## How to complete this task
In the data beneath this task, how many lines contain "that"? Answer with the number only.

Records from a collection
──────────────────────────────

Calculated properties

[r2SCAN] Co2InGe (Fm-3m, no. 225): E_form = 0.17 eV atom⁻¹
[SevenNet-l3i5 (machine-learned potential)] V5RuFe4 (P4/mmm, no. 123) (remark: without LO-TO splitting): top zone-centre optical mode = 308 cm-1
[PBEsol] In2WO6 (I-42m): electron effective mass = 0.43 m_0
[PBEsol] HgCdSTe (R3m, no. 160) (remark: without LO-TO splitting): top zone-centre optical mode = 257 cm-1
[r2SCAN] Ba2CdF6 (I4/mmm, no. 139): ρ_calc = 5.570 g/cc, average nearest-neighbor distance = 2.364 angstrom, unit-cell parameter a = 4.424 angstrom, lattice parameter c = 15.27 angstrom, average nearest-neighbor distance at the 6-coordinate Cd site = 2.193 angstrom
[r2SCAN] α-SnS (Pnma), +1.6% biaxial strain in the (001) plane: calculated energy gap = 1.29 eV [measured: unstrained SnS (Pnma): band gap = 1.08 eV (300 K, optical absorption)]
[LDA] NaBe2Zn2P3 (R3m, no. 160), ordered, space group R3m, 50% unlike pairs (remark: doubtful: it includes the strain energy of another functional's geometry): energy relative to the R-3m ordering with 67% unlike pairs = -14.95 meV/atom
[rev-vdW-DF2] SnPbSSe (Pm, no. 6): electron effective mass = 0.20 m_0
[r2SCAN] CaNiGa6 (P4/mmm, no. 123) (remark: without LO-TO splitting): top zone-centre optical mode = 262 cm-1
[r2SCAN] SnClI3 (P6_3mc, no. 186) (remark: doubtful: it includes the strain energy of another functional's geometry): E_form = -0.73 eV atom⁻¹
[rVV10] Ge2H6O2S (Cmcm, no. 63), -1.5% [010] uniaxial strain: V/N = 13.6 Å^3/atom
[GAM] Hf2Pt6B (Fm-3m, no. 225): V/N = 15.8 Å^3/atom
[HSE06+D3(BJ)] C5H10F6N2O4S2 (P2_1/c, no. 14) (remark: doubtful: it includes the strain energy of another functional's geometry): E_form = -0.81 eV atom⁻¹
[r2SCAN] PtCo2CuRuAl5 (Cm, no. 8), +1.5% [010] uniaxial strain: distance from Al to its farthest first-shell neighbor = 3.078 angstrom, avg. transverse strain ε_T = -0.415 %
[PBEsol] YScZr6Cu4 (I4mm, no. 107) (remark: doubtful: it relaxed to a cell whose proportions differ from the given one's by over 8%): V/N = 19.2 Å^3/atom
[r2SCAN] K2ScInO4 (P-6m2, no. 187): hole effective mass m_h* harmonically averaged over directions = 1.300 m_0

Hg₂PBr (R3m, rhombohedral) was studied in PBEsol, where its density of states within about 0.2 eV of the Fermi energy equals 0.137 states/eV per atom.
Within optB88-vdW, TaVS5 (I4mm) (at 3 GPa) is found to have a density of states within about 0.2 eV of the Fermi energy of 0.569 states/eV per atom.
Within PBE, β-Sn-type indium monoantimonide (biaxially strained by +1.6% in the (001) plane, cell otherwise fixed) is found to have a density of states within about 0.2 eV of the Fermi energy of 0.422 states/eV per atom and a Fermi-surface average of vF of 11.78 10⁵ m/s.
A 2D slab of Re₂S₃Se was studied in r2SCAN, where its density of states within about 0.2 eV of the Fermi energy equals 0.236 states/eV per atom.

Calculated properties

Task: estimate the PBEsol result for SnGeTe2 in P4/mmm.
Answer: volume 28.3 Å³/atom

Q: What does PBE give for Hf5N5S2 in C2/m?
A: The volume is 14.4 Å³/atom.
DFT results

Compound  Symmetry  Case  Method  Remark  Surface energy σ [J m-2]  measured
cubic GaSb  -  (110) facet, film 11.0 angstroms in thickness  revPBE  doubtful: it includes the strain energy of another functional's geometry  0.38  -
Cu  Fm-3m, cubic  (001) facet, film 19.6 angstroms in thickness  r²SCAN  -  1.76  Cu (Fm-3m): mean surface energy = 1.65 J/m² (solid-vapor)
ordered Hg0.5Zn0.5Te  R3m, rhombohedral  (11-20) facet, film 6.8 angstroms in thickness  PET-MAD-S 1.6 (machine-learned potential)  -  0.26  -
ordered Hf0.5Ti0.5Si  P2_1/m, monoclinic  (010) facet, film 9.2 angstroms in thickness  GGA-PBEsol  -  2.11  -
β-Sn3N4  -  (10-10) facet, film 7.6 angstroms in thickness  PBEsol+D3(BJ)  doubtful: it includes the strain energy of another functional's geometry  1.56  -
ordered Ga0.75Al0.25As  Cm, monoclinic  (010) facet, film 4.1 angstroms in thickness  PBE+D3(BJ)  doubtful: it includes the strain energy of another functional's geometry  0.72  -
KTl2Bi  Fm-3m  (110) surface, 8.6 Å film  PBE+D3  doubtful: it includes the strain energy of another functional's geometry  0.40  -
TiPdSi2  Pmn2_1, orthorhombic  (100) facet, film 5.9 angstroms in thickness  GGA-PBEsol  -  1.40  -
CoNi2Si6  P-3m1, trigonal  (11-20) facet, film 3.8 angstroms in thickness  PET-OMat-S (machine-learned potential)  -  1.37  -
rock salt KI  -  (001) facet, film 14.0 angstroms in thickness  SCAN  doubtful: it includes the strain energy of another functional's geometry  0.11  surface energy = 0.139 J/m² ((001) face, extrapolated to 0 K, cleavage or contact angle)
InAuNiSn  P3m1  (11-20) surface, 8.3 Å film  PET-OMat-S (machine-learned potential)  -  0.78  -
TiHfCN  P4/mmm, tetragonal  (110) facet, film 6.8 angstroms in thickness  GGA-PBE  -  1.34  -
CuPt-ordered Ga0.5Al0.5As  -  (11-20) facet, film 16.0 angstroms in thickness  r²SCAN  doubtful: it includes the strain energy of another functional's geometry  0.80  -
AgCrSeTe  R3m  (11-20) surface, 3.8 Å film  GGA-PBEsol  doubtful: it includes the strain energy of another functional's geometry  0.47  -
WRuO4  Cmmm, orthorhombic  (100) facet, film 10.1 angstroms in thickness  GGA-PBE  doubtful: it includes the strain energy of another functional's geometry  1.55  -
delta′-Ti2N  I41/amd  (110) surface, 7.3 Å film  vdW-DF-cx  doubtful: it includes the strain energy of another functional's geometry  3.10  -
Computed values

Formula; Space group; System; Theory; Result; observed
C₄H₁₀Cl₂N₆O₄Zn; #14; at a pressure of 8 GPa; MACE-MPA-0 (machine-learned potential); volume 9.0 Å³ per atom; C4H10Cl2N6O4Zn (P21/c) at ambient pressure: volume 10.23 Å³/atom (diffraction)
Al₆GaIn₃As₆Sb₄; #5; under uniaxial strain of -1% in the [100] direction; DFT (PBEsol); calculated smallest direct gap 0.605 eV; -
{"compound": "delafossite YCuO2", "space_group": "#166", "system": "+1% axial strain along [0001] at fixed cross-section", "method": "PBE0", "computed smallest direct gap [eV]": 4.994}
{"compound": "Mg3SSeTe", "space_group": "P3m1", "method": "HSE03", "computed smallest direct gap [eV]": 2.057}
{"compound": "fluorite CdF2", "space_group": "Fm-3m", "system": "on the lattice of CaF2", "method": "PBEsol", "computed smallest direct gap [eV]": 3.306, "experiment": "unstrained CdF2 (Fm-3m): smallest direct gap 8.7 eV"}
{"compound": "Al3P2As", "space_group": "#156", "system": "-1.5% strain applied along the [0001] axis", "method": "PBE", "computed smallest direct gap [eV]": 2.273}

Simulation summary

Q: What does a learned potential, on a structure that the potential relaxed and DFT didn't give for Na2PdAu (I4/mmm)?
A: The volume of the MLFF-optimized structure without DFT optimization is 17.93 Å³/atom, the MLFF formation energy E_form of the MLFF-optimised structure without DFT re-optimisation is -0.118 eV atom⁻¹ and the ΔE_MLIP vs. competing phases (MLIP-relaxed, not DFT-relaxed) is 64 meV atom⁻¹.

Q: What does a learned potential, on a structure that the potential relaxed and DFT didn't give for ScBe₂H (scandium beryllium hydride) (P4/nmm, #129)?
A: The volume of the MLFF-optimized structure without DFT optimization is 10.26 Å³/atom, the MLFF formation energy E_form of the MLFF-optimised structure without DFT re-optimisation is -0.248 eV atom⁻¹ and the ΔE_MLIP vs. competing phases (MLIP-relaxed, not DFT-relaxed) is 134 meV atom⁻¹.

Calculated properties

Li2HOCl (P4mm) / r²SCAN+D3(BJ) / calculated band gap: 6.13 eV
clinopyroxene CaFeGe$_{2}$O$_{6}$ / BLYP (remark: doubtful: it includes the strain energy of another functional's geometry) / enthalpy of formation: -1.80 eV/atom
Co$_{2}$Hf$_{3}$Rh (Cmmm), (100) surface plane, film 4.5 angstroms in thickness / optPBE-vdW / calculated band gap: 0.00 eV
Cl$_{2}$CuK, (11-20) film, around 10 Å in thickness, indices relative to the ordered structure's axes, outermost K exchanged for Cs / DFT-LDA / electron affinity (EA): 2.20 eV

- HfNb4Ta4V in P-1, no. 2: r2SCAN meta-GGA K0 176 GPa
- AlInY4 in P-6m2, no. 187: DFT-LDA volume per atom 26 Å3/atom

──────────────────────────────

## Answer section
2